The ghost’s existence is predicated on not letting go. He is leftover love, a self-propagating anxiety of being left behind, but by not understanding the way time moves relentlessly onward, he’s only making his experience of being out of sync with the world worse. What aches the most about the first half of A Ghost Story is knowing how much the ghost wishes he could submerge himself in those tiny, intimate moments of love again, stretch them for all they’re worth, never turning away — but not until he accepts they’re over can he be free.

For all his confronting exposure to the uncaring majesty of time, what ties the ghost to that place comes from an internal, personal place. We often hold onto how other people make us feel because we think we can’t find love like that again, or can’t provide it for ourselves. More than that, we can accept love but we find it harder to admit that it’s over. Very few of us have made our peace with the fact that the people we care about can find a way to live without us. It’s not our fault. No one’s to blame. It just happens.

A still from A Ghost Story, the ghost and Rooney Mara looking through personal possessions.

In the ghost’s simple, expressionless visage, you can see his brain trying to make sense of what’s happening around him. His peculiar vantage point gives him access to ruminate on what his life, love, and death all mean, but realisations of that calibre are still too much for one little ghoul to comprehend. It would be for anyone. So he doesn’t think big, he thinks small. As the world shifts around him, he scratches at the paint to recover a note M hid in the walls before leaving the house. Maybe it’s a message for him, more likely it’s just the last imprint she can make on his life now that he’s dead. It won’t make C’s life more meaningful, it won’t make their love the most beautiful and powerful in the world. But it’s a tiny piece of proof they were there at all, one that only they have access to. She hid it, he found it.

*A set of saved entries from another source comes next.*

Crystal  Case  Method  Remark  Result
dissociation of gaseous Co(NO) into Co and NO  -  ωB97M-V//ωB97X-D3(BJ)  not checked against measurements; the double hybrid and the other functionals disagree; a ground state's spin is unsure; spin-contaminated; lacks the spin-orbit correction  bond dissociation energy at 0 K 1.26 eV
hydroxylated m-ZrO2(-111) slab carrying 4.5 bridging OH per nm²  reaction O-[C3H9Si]* + MoO2Cl2 → O-MoO2Cl* + [C3H9Si]Cl at a full inhibitor layer of (dimethylamino)trimethylsilane (bound by SiMe3(NMe2) + H* → SiC3H9* + C2H7N; 3.0 per nm²), 1.33 nm² cell  optB88-vdW//r2SCAN+rVV10  not checked against measurements  reaction energy (from the separated reactants to the adsorbed products) -1.09 eV; reaction energy (from the separated reactants to the separated products) -0.71 eV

Calculated properties

monoclinic HfTaTeSSe₂ (Pm), under biaxial strain of +2.4% in the (001) plane, other dimensions fixed
functional: HSE12
electronic DOS in a window of about ±0.4 eV centered on the Fermi energy: 0.357 states/eV per atom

With r2SCANh, we obtain for orthorhombic Al₂SrS₄ (Fddd, No. 70) a theoretical E_g^dir of 4.83 eV, a bandgap calculated with spin–orbit coupling (SOC) of 4.78 eV, a D_calc of 2.73 g cm⁻³ and an E_hull (compound itself excluded from the hull) of -92 meV per atom.
Calculations on monoclinic Ba₂P₇Cl (P2₁/m, No. 11) with HSE yield a theoretical E_g^dir of 2.68 eV, a D_calc of 3.38 g cm⁻³ and an E_hull (compound itself excluded from the hull) of -2 meV per atom.
Calculations on trigonal Al₄Fe₂O₉ (P-3c1, No. 165) with HSE yield a theoretical E_g^dir of 3.97 eV.
Calculations on orthorhombic YAs₅O₁₄ (Pnma, No. 62) with HSE yield a theoretical E_g^dir of 4.92 eV.
With r2SCAN+U, we obtain for triclinic Ni₅Li₃O₁₀ (P-1, No. 2) a theoretical E_g^dir of 0.75 eV.
Calculations on Kurrol's salt (NaPO₃) (P2₁/c, No. 14) with HSE yield a theoretical E_g^dir of 7.06 eV.
Calculations on orthorhombic HgBa₂S₃ (Pnma, No. 62) with HSE yield a theoretical E_g^dir of 2.37 eV and a bandgap calculated with spin–orbit coupling (SOC) of 2.34 eV.
With HSE06+D3, we obtain for monoclinic CdHg₂Te₃ (Cc, No. 9) a theoretical E_g^dir of 0.59 eV, a bandgap calculated with spin–orbit coupling (SOC) of 0.28 eV, a D_calc of 7.42 g cm⁻³ and an E_hull (compound itself excluded from the hull) of 4 meV per atom.
Calculations on rhombohedral WLaN₃ (R3c, No. 161) with HSE yield a theoretical E_g^dir of 2.27 eV. In the lab, it shows a smallest direct gap of 2.2 eV (powder).
With HSE, we obtain for KLaTe2 (R-3m) a theoretical E_g^dir of 2.85 eV, a bandgap calculated with spin–orbit coupling (SOC) of 1.96 eV, a D_calc of 4.58 g cm⁻³ and an E_hull (compound itself excluded from the hull) of -97 meV per atom.
With HSE, we obtain for Cu2SnTeS2 (Cmc21) a theoretical E_g^dir of 0.73 eV.
Calculations on MgInAlS4 (P3m1) with HSE yield a theoretical E_g^dir of 2.50 eV.
Calculations on tetragonal Ag₂KAsO₄ (I-42m, No. 121) with HSE yield a theoretical E_g^dir of 2.78 eV.
With HSE, we obtain for orthorhombic AlNdCaO₄ (Cmcm, No. 63) (remark: 4f levels left out) a theoretical E_g^dir of 4.69 eV.
Calculations on MgZrO3 (R3c) with HSE yield a theoretical E_g^dir of 6.46 eV and a bandgap calculated with spin–orbit coupling (SOC) of 6.44 eV.
Calculations on HgCd3O4 (Pmn21) with HSE yield a theoretical E_g^dir of 0.60 eV.
Calculations on calcite (CaCO₃) with r²SCAN yield a theoretical E_g^dir of 5.91 eV.
Calculations on cubic ZrCa₆O₈ (Fm-3m, No. 225) with HSE yield a theoretical E_g^dir of 5.76 eV and a bandgap calculated with spin–orbit coupling (SOC) of 5.73 eV.
With r2SCANh, we obtain for monoclinic InAsTe₃ (P2₁/m, No. 11) a theoretical E_g^dir of 0.56 eV, a D_calc of 6.12 g cm⁻³ and an E_hull (compound itself excluded from the hull) of 51 meV per atom.
With HSE, we obtain for tetragonal GaSiO₃ (I4₁/a, No. 88) a theoretical E_g^dir of 4.66 eV and a bandgap calculated with spin–orbit coupling (SOC) of 4.61 eV.
With HSE, we obtain for tetragonal CdAg₂GeTe₄ (I-4, No. 82) a theoretical E_g^dir of 0.82 eV and a bandgap calculated with spin–orbit coupling (SOC) of 0.57 eV.
Calculations on tetragonal WSrO₄ with r2SCANh yield a theoretical E_g^dir of 5.90 eV, a bandgap calculated with spin–orbit coupling (SOC) of 5.86 eV, a D_calc of 6.36 g cm⁻³ and an E_hull (compound itself excluded from the hull) of -109 meV per atom. Experiment gives it a density of 6.354 g/cm³ (scheelite).
Calculations on Y3VO6 (Ibca) with HSE yield a theoretical E_g^dir of 2.92 eV and a bandgap calculated with spin–orbit coupling (SOC) of 2.92 eV.
Calculations on tetragonal VZrO₄ (I4₁/a, No. 88) with HSE yield a theoretical E_g^dir of 2.17 eV and a bandgap calculated with spin–orbit coupling (SOC) of 2.17 eV.
With HSE, we obtain for β-Rb₂C₂O₄ a theoretical E_g^dir of 4.69 eV and a bandgap calculated with spin–orbit coupling (SOC) of 4.69 eV.
Calculations on Li4Ge3SiO10 (P1) with r²SCAN yield a theoretical E_g^dir of 4.60 eV.
With HSE, we obtain for tetragonal Cd₄MgTe₅ (I-4, No. 82) a theoretical E_g^dir of 1.93 eV.
With HSE, we obtain for hexagonal K₂Si₄O₉ (P6₃/m, No. 176) a theoretical E_g^dir of 7.00 eV.
With HSE, we obtain for triclinic PbLi₃KO₄ (P-1, No. 2) a theoretical E_g^dir of 3.09 eV.
Calculations on orthorhombic SnAg₂Se₂S (Cmc2₁, No. 36) with HSE yield a theoretical E_g^dir of 0.88 eV.
With HSE, we obtain for orthorhombic SnRb₂O₂ (P2₁2₁2₁, No. 19) a theoretical E_g^dir of 3.08 eV and a bandgap calculated with spin–orbit coupling (SOC) of 3.07 eV.
Calculations on CaCo2O4 (Pmmn) with r2SCAN+U yield a theoretical E_g^dir of 2.78 eV.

The moments in A Ghost Story that may feel taxing for some viewers — the long shots of a couple sleeping, being forced to watch M eat a whole pie out of grief — are exactly what Lowery wants us to pay attention to. The audience’s disinterest in these private moments is irrelevant. To the people experiencing them, they’re everything. Who we love, where we belong, the meaning of our existence shouldn’t be defined by those looking in, we should decide them ourselves. In the end, none of us are cosmically important, none of us have a higher purpose and no one is destined to be remembered for all of time.

So if we find someone who makes us forget that, isn’t that the point?